▸ EXERCISE OBJECTIVE
According to the text on the Council of Financial Regulators meeting of 18 September 2019, what has primarily driven the subdued growth in credit?

▸ TEXT SEGMENT
This is the source of the Australian financial regulatory group-think and underscores connection between the “independent” central bank and Treasury! The CFR has recently started publishing updates on its activities. This is the latest. We need an inquiry into the regulatory system, something which was missing from the Hayne Royal Commission, by design.

At its meeting on 18 September 2019, the Council of Financial Regulators (the Council) discussed risks facing the Australian financial system, regulatory issues and developments relevant to its members. The main topics discussed included the following:

Financing conditions and the housing market. Council members discussed credit conditions and recent developments in the housing market. Housing credit growth has been subdued, particularly growth in credit to investors. The major banks have seen slower growth relative to other lenders. Subdued credit growth has been primarily driven by weaker credit demand, though loan approvals have picked up recently. The potential for risks to financial stability from falling housing prices in Sydney and Melbourne has abated somewhat, with prices rising in the past few months. In contrast, prices have continued their prolonged decline in Western Australia and the Northern Territory and so the prevalence of negative equity for borrowers in those regions has continued to rise. The Council also discussed the continuing tight credit conditions for small businesses, with little growth in credit outstanding over the past year. The Council will continue to closely monitor developments.

▸ DATA EXTRACT
Crystal record: Li2RhAlO4 (P-3m1)

The starting structure is that of AgRhO2 (P6_3/mmc), with half of the Rh replaced by Al and Ag replaced by Li in one ordered arrangement.

We optimised the atoms and lattice with plane-wave PBEsol in Quantum ESPRESSO, keeping the symmetry. We then ran G0W0@PBE (VASP) on the result. For comparison we relaxed it with the machine-learned potential MACE-MPA-0 and SCAN (VASP).

Computing times, on virtual CPUs of a shared server
Method | k-points | One run
PBEsol (Quantum ESPRESSO) | 9×9×2 | 1.9 min on 1 CPU
SCAN (VASP) | 9×9×2 | not given
HSE06 (VASP) | 5×5×1 | not given
G0W0@PBE (VASP) | 4×4×1 | not given
MACE-MPA-0 | n/a | under 1 s on 1 CPU
One run is the wall time to compute the 8-atom cell from scratch, at fixed geometry with those k-points, plus any analysis of its bands, orbitals and charges, which differs between methods.

A machine-learned potential finds that this structure, once disturbed, distorts and gains at least 164 meV per atom. The G0W0@PBE gap is rough, as its k-mesh is coarse. In PBEsol, the conduction edge lies off the points of symmetry and was only roughly located, which at times puts the electron mass 10% or more off.

The crystal is trigonal (P-3m1). Its primitive cell in extended XYZ format, in Å:
8
Lattice="2.9867 0 0 -1.4933 2.5865 0 0 0 11.0951" pbc="T T T"
Li 0 1.724 2.828
Li 1.493 0.862 8.267
O 0 1.724 1.068
O 0 1.724 4.591
O 1.493 0.862 6.505
O 1.493 0.862 10.027
Al 0 0 5.548
Rh 0 0 0

Al has 6 O at 1.97 Å; Rh has 6 O at 2.03 Å.

Method | Band gap (eV) | Formation energy (eV/atom) | Volume per atom (Å³) | Harmonic-mean electron mass (m_e)
PBEsol | 1.22 | −1.808 | 10.71 | 0.891
G0W0@PBE | 2.30 | n/a | n/a | n/a
MACE-MPA-0 | n/a | −1.869 | 11.27 | n/a
SCAN | 1.89 | −2.055 | 10.65 | 0.887

In PBEsol the gap is nearly direct; the valence edge is mainly Rh d. The hybrid HSE06 in the program VASP disagrees on the band gap, giving 3.25 eV.

At 0 K, MACE-MPA-0 finds it unstable, with imaginary vibration at the zone centre (down to 190i cm⁻¹).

▸ WRITTEN RESPONSE
Weaker credit demand.